◆ PROBLEM TO WORK ON
Give back each line of the listing precisely as written.

◆ AVAILABLE DATA
=== Begin Enclosure ===
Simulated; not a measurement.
{"formula": "La2Zn3Sn6", "space_group": "Cmcm", "property": "plasma frequency and Fermi velocity", "method": {"name": "r²SCAN", "program": "The DFT code and BoltzTraP2 26.3.1", "known_error": "In our tests on 28 metals, its plasma frequencies missed the measured ones by 13% in the median and were mostly too high, most of all in the magnets Fe and FeSn, at 1.7 and 2.6 times the measured."}, "notes": ["BoltzTraP2 interpolated the bands from 8990 irreducible k-points. The sums over the Fermi surface are at 300 K, without spin–orbit coupling. The plasma frequency is Drude's, unscreened. All electrons are taken to have one mean free path λ, which isn't calculated. Correlations that make electrons heavier are left out."], "values": {"plasma_frequency_eV": 3.28, "rms_fermi_velocity_1e5_m_per_s": 6.45, "resistivity_times_mean_free_path_1e-16_ohm_m2": 32.3, "lowest_plasma_frequency_eV": 1.54, "highest_plasma_frequency_eV": 3.94, "resistivity_times_mean_free_path_along_best_axis_1e-16_ohm_m2": 23.1, "resistivity_times_mean_free_path_along_worst_axis_1e-16_ohm_m2": 109}, "structure": {"cell": {"a": 6.47, "b": 26.336, "c": 6.477}, "sites": [["La", "4c", 0, 0.0988, 0.25], ["La", "4c", 0, 0.3999, 0.25], ["Zn", "4c", 0, 0.8487, 0.25], ["Zn", "8e", 0.2773, 0, 0], ["Sn", "4c", 0, 0.5673, 0.25], ["Sn", "4c", 0, 0.9486, 0.25], ["Sn", "16h", 0.2282, 0.3038, 0.5224]], "relaxed_in": "r²SCAN", "starting_structure": "a guess, made by putting other elements into another crystal's structure, and relaxing or resizing it with learned potentials"}, "ground_state": {"method": "r²SCAN", "program": "dft", "energy_above_hull_meV_per_atom": 0, "magnetic_order": "none"}, "notes_on_the_results": {"notes": ["The plasma frequency is 3.94 eV along c, 3.80 along a and 1.54 along b, with a root mean square of 3.28. On their own k-mesh, these sums have 0.25 states per eV and atom at the Fermi level.", "The resistivity times λ is 23.1 × 10⁻¹⁶ Ω m² along c, 24.6 along a and 109 along b, with a harmonic mean of 32.3."]}, "run_times": {"this_property": ["r²SCAN single point with band energies, 21 runs (22 atoms, 72 k-points): from 21 s (bands at 40 k-points) to 11 min (bands at 1,284 k-points) on 16 vCPUs, summing to 78 min.", "BoltzTraP2, band interpolation and Boltzmann transport, 5 runs (22 atoms): from 2 s (6 bands, 40 irreducible k-points) to 10 s (8 bands, 1,283 irreducible k-points) on 4 vCPUs (Intel Xeon), summing to 23 s.", "BoltzTraP2, band interpolation and Boltzmann transport, 2 runs (22 atoms, 8 bands): 38 s (3,392 irreducible k-points) and 4.6 min (8,990 irreducible k-points) on 32 vCPUs (Intel Xeon).", "Together these used 24 vCPU-hours."]}}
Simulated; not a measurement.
{"formula": "Al2GeO4F2", "space_group": "Pnma", "property": "orbital make-up of the electronic states", "method": {"name": "r²SCAN, with Löwdin's projections of the states", "program": "our DFT code", "known_error": "In our tests on 61 crystals, our DFT code and VASP agreed within 0.05 eV on a centre and 1 point on a share nine times in ten, but another choice of orbitals often changes a share by 10 to 60% of itself, and typically moves a centre by 0.1 eV, or by 0.3 for an early metal's d and 0.7 for a metal's p."}, "notes": ["Our DFT code projects the states on free atoms' orbitals, made orthogonal by Löwdin's method, and our own script averages over energy, so counts and shares are approximate.", "A shell's centre is the mean energy of the middle 80% of its filled states, over all its element's atoms, and its marks are the means around their 10% and 90% points. Its count includes its share of the bonds, so a formally empty shell has one too.", "What a shell has below the lowest energy that is counted, as in the 2s bands of N, O and F, is left out, so its count can be short.", "Energies are from the valence-band top, and states are counted down to −12 eV, or −17 for Ge 4s. A shell may have gaps between its marks, so its centre is a mean and needn't be a level. Weight in a distant band can pull a mark far out, and the centre too.", "The shares of the highest filled and the lowest empty state are means over any states that are degenerate with them. Those within 0.3 eV can differ, since a flatter band nearby can outweigh that state.", "The remaining notes are on the crystal's structure and ground state.", "The gap in r²SCAN is typically 20 to 30% too narrow, by our tests."], "caution": "Some of these results are doubtful; see the notes after them.", "structure": {"cell": {"a": 8.988, "b": 8.529, "c": 4.758}, "sites": [["Al", "8d", 0.131, 0.082, 0.093], ["Ge", "4c", 0.4399, 0.25, 0.9003], ["O", "4c", 0.0345, 0.25, 0.2786], ["O", "4c", 0.2462, 0.25, 0.9563], ["O", "8d", 0.0088, 0.5838, 0.2063], ["F", "8d", 0.249, 0.5534, 0.8959]], "relaxed_in": "r²SCAN", "starting_structure": "a measured one from the Crystallography Open Database"}, "values": {"filled_shells": {"Al 3p": {"electrons_per_atom": 0.6, "centre_eV": -4.19, "lower_mark_eV": -6.3, "upper_mark_eV": -1.9}, "Ge 4s": {"electrons_per_atom": 0.6, "centre_eV": -7.37, "lower_mark_eV": -8.1, "upper_mark_eV": -4.8}, "Ge 4p": {"electrons_per_atom": 1.0, "centre_eV": -4.17, "lower_mark_eV": -5.9, "upper_mark_eV": -2.2}, "O 2p": {"electrons_per_atom": 5.1, "centre_eV": -2.5, "lower_mark_eV": -6.0, "upper_mark_eV": -0.6}, "F 2p": {"electrons_per_atom": 5.7, "centre_eV": -3.87, "lower_mark_eV": -6.2, "upper_mark_eV": -1.9}}, "shares_within_0.3_eV_of_the_valence_band_top_percent": {"O 2p": 95, "F 2p": 3, "the rest": 1}, "shares_within_0.3_eV_of_the_conduction_band_bottom_percent": {"Ge 4s": 34, "O 2p": 11, "Al 3p": 3, "Ge 4p": 1, "the rest": 50}, "shares_of_the_highest_filled_state_percent": {"O 2p": 95, "F 2p": 3, "the rest": 1}, "shares_of_the_lowest_empty_state_percent": {"Ge 4s": 36, "O 2p": 9, "the rest": 54}}, "ground_state": {"method": "r²SCAN", "program": "our DFT code", "energy_above_hull_meV_per_atom": 0, "magnetic_order": "none"}, "notes_on_the_results": {"notes": ["The rest of the states lies in shells that aren't named, such as most elements' outer s, or in no orbital, as between the atoms. At the conduction-band bottom it is so large that the named shells are a poor description."]}, "run_times": {"this_property": ["Our DFT code, r²SCAN single point with density of states (36 atoms, 54 k-points, 588-point k-mesh for the density of states): 39 s on 16 vCPUs (AMD EPYC)."]}}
=== End Enclosure ===
◆ SOLUTION TO THIS TASK
Simulated; not a measurement.
{"formula": "La2Zn3Sn6", "space_group": "Cmcm", "property": "plasma frequency and Fermi velocity", "method": {"name": "r²SCAN", "program": "The DFT code and BoltzTraP2 26.3.1", "known_error": "In our tests on 28 metals, its plasma frequencies missed the measured ones by 13% in the median and were mostly too high, most of all in the magnets Fe and FeSn, at 1.7 and 2.6 times the measured."}, "notes": ["BoltzTraP2 interpolated the bands from 8990 irreducible k-points. The sums over the Fermi surface are at 300 K, without spin–orbit coupling. The plasma frequency is Drude's, unscreened. All electrons are taken to have one mean free path λ, which isn't calculated. Correlations that make electrons heavier are left out."], "values": {"plasma_frequency_eV": 3.28, "rms_fermi_velocity_1e5_m_per_s": 6.45, "resistivity_times_mean_free_path_1e-16_ohm_m2": 32.3, "lowest_plasma_frequency_eV": 1.54, "highest_plasma_frequency_eV": 3.94, "resistivity_times_mean_free_path_along_best_axis_1e-16_ohm_m2": 23.1, "resistivity_times_mean_free_path_along_worst_axis_1e-16_ohm_m2": 109}, "structure": {"cell": {"a": 6.47, "b": 26.336, "c": 6.477}, "sites": [["La", "4c", 0, 0.0988, 0.25], ["La", "4c", 0, 0.3999, 0.25], ["Zn", "4c", 0, 0.8487, 0.25], ["Zn", "8e", 0.2773, 0, 0], ["Sn", "4c", 0, 0.5673, 0.25], ["Sn", "4c", 0, 0.9486, 0.25], ["Sn", "16h", 0.2282, 0.3038, 0.5224]], "relaxed_in": "r²SCAN", "starting_structure": "a guess, made by putting other elements into another crystal's structure, and relaxing or resizing it with learned potentials"}, "ground_state": {"method": "r²SCAN", "program": "dft", "energy_above_hull_meV_per_atom": 0, "magnetic_order": "none"}, "notes_on_the_results": {"notes": ["The plasma frequency is 3.94 eV along c, 3.80 along a and 1.54 along b, with a root mean square of 3.28. On their own k-mesh, these sums have 0.25 states per eV and atom at the Fermi level.", "The resistivity times λ is 23.1 × 10⁻¹⁶ Ω m² along c, 24.6 along a and 109 along b, with a harmonic mean of 32.3."]}, "run_times": {"this_property": ["r²SCAN single point with band energies, 21 runs (22 atoms, 72 k-points): from 21 s (bands at 40 k-points) to 11 min (bands at 1,284 k-points) on 16 vCPUs, summing to 78 min.", "BoltzTraP2, band interpolation and Boltzmann transport, 5 runs (22 atoms): from 2 s (6 bands, 40 irreducible k-points) to 10 s (8 bands, 1,283 irreducible k-points) on 4 vCPUs (Intel Xeon), summing to 23 s.", "BoltzTraP2, band interpolation and Boltzmann transport, 2 runs (22 atoms, 8 bands): 38 s (3,392 irreducible k-points) and 4.6 min (8,990 irreducible k-points) on 32 vCPUs (Intel Xeon).", "Together these used 24 vCPU-hours."]}}
Simulated; not a measurement.
{"formula": "Al2GeO4F2", "space_group": "Pnma", "property": "orbital make-up of the electronic states", "method": {"name": "r²SCAN, with Löwdin's projections of the states", "program": "our DFT code", "known_error": "In our tests on 61 crystals, our DFT code and VASP agreed within 0.05 eV on a centre and 1 point on a share nine times in ten, but another choice of orbitals often changes a share by 10 to 60% of itself, and typically moves a centre by 0.1 eV, or by 0.3 for an early metal's d and 0.7 for a metal's p."}, "notes": ["Our DFT code projects the states on free atoms' orbitals, made orthogonal by Löwdin's method, and our own script averages over energy, so counts and shares are approximate.", "A shell's centre is the mean energy of the middle 80% of its filled states, over all its element's atoms, and its marks are the means around their 10% and 90% points. Its count includes its share of the bonds, so a formally empty shell has one too.", "What a shell has below the lowest energy that is counted, as in the 2s bands of N, O and F, is left out, so its count can be short.", "Energies are from the valence-band top, and states are counted down to −12 eV, or −17 for Ge 4s. A shell may have gaps between its marks, so its centre is a mean and needn't be a level. Weight in a distant band can pull a mark far out, and the centre too.", "The shares of the highest filled and the lowest empty state are means over any states that are degenerate with them. Those within 0.3 eV can differ, since a flatter band nearby can outweigh that state.", "The remaining notes are on the crystal's structure and ground state.", "The gap in r²SCAN is typically 20 to 30% too narrow, by our tests."], "caution": "Some of these results are doubtful; see the notes after them.", "structure": {"cell": {"a": 8.988, "b": 8.529, "c": 4.758}, "sites": [["Al", "8d", 0.131, 0.082, 0.093], ["Ge", "4c", 0.4399, 0.25, 0.9003], ["O", "4c", 0.0345, 0.25, 0.2786], ["O", "4c", 0.2462, 0.25, 0.9563], ["O", "8d", 0.0088, 0.5838, 0.2063], ["F", "8d", 0.249, 0.5534, 0.8959]], "relaxed_in": "r²SCAN", "starting_structure": "a measured one from the Crystallography Open Database"}, "values": {"filled_shells": {"Al 3p": {"electrons_per_atom": 0.6, "centre_eV": -4.19, "lower_mark_eV": -6.3, "upper_mark_eV": -1.9}, "Ge 4s": {"electrons_per_atom": 0.6, "centre_eV": -7.37, "lower_mark_eV": -8.1, "upper_mark_eV": -4.8}, "Ge 4p": {"electrons_per_atom": 1.0, "centre_eV": -4.17, "lower_mark_eV": -5.9, "upper_mark_eV": -2.2}, "O 2p": {"electrons_per_atom": 5.1, "centre_eV": -2.5, "lower_mark_eV": -6.0, "upper_mark_eV": -0.6}, "F 2p": {"electrons_per_atom": 5.7, "centre_eV": -3.87, "lower_mark_eV": -6.2, "upper_mark_eV": -1.9}}, "shares_within_0.3_eV_of_the_valence_band_top_percent": {"O 2p": 95, "F 2p": 3, "the rest": 1}, "shares_within_0.3_eV_of_the_conduction_band_bottom_percent": {"Ge 4s": 34, "O 2p": 11, "Al 3p": 3, "Ge 4p": 1, "the rest": 50}, "shares_of_the_highest_filled_state_percent": {"O 2p": 95, "F 2p": 3, "the rest": 1}, "shares_of_the_lowest_empty_state_percent": {"Ge 4s": 36, "O 2p": 9, "the rest": 54}}, "ground_state": {"method": "r²SCAN", "program": "our DFT code", "energy_above_hull_meV_per_atom": 0, "magnetic_order": "none"}, "notes_on_the_results": {"notes": ["The rest of the states lies in shells that aren't named, such as most elements' outer s, or in no orbital, as between the atoms. At the conduction-band bottom it is so large that the named shells are a poor description."]}, "run_times": {"this_property": ["Our DFT code, r²SCAN single point with density of states (36 atoms, 54 k-points, 588-point k-mesh for the density of states): 39 s on 16 vCPUs (AMD EPYC)."]}}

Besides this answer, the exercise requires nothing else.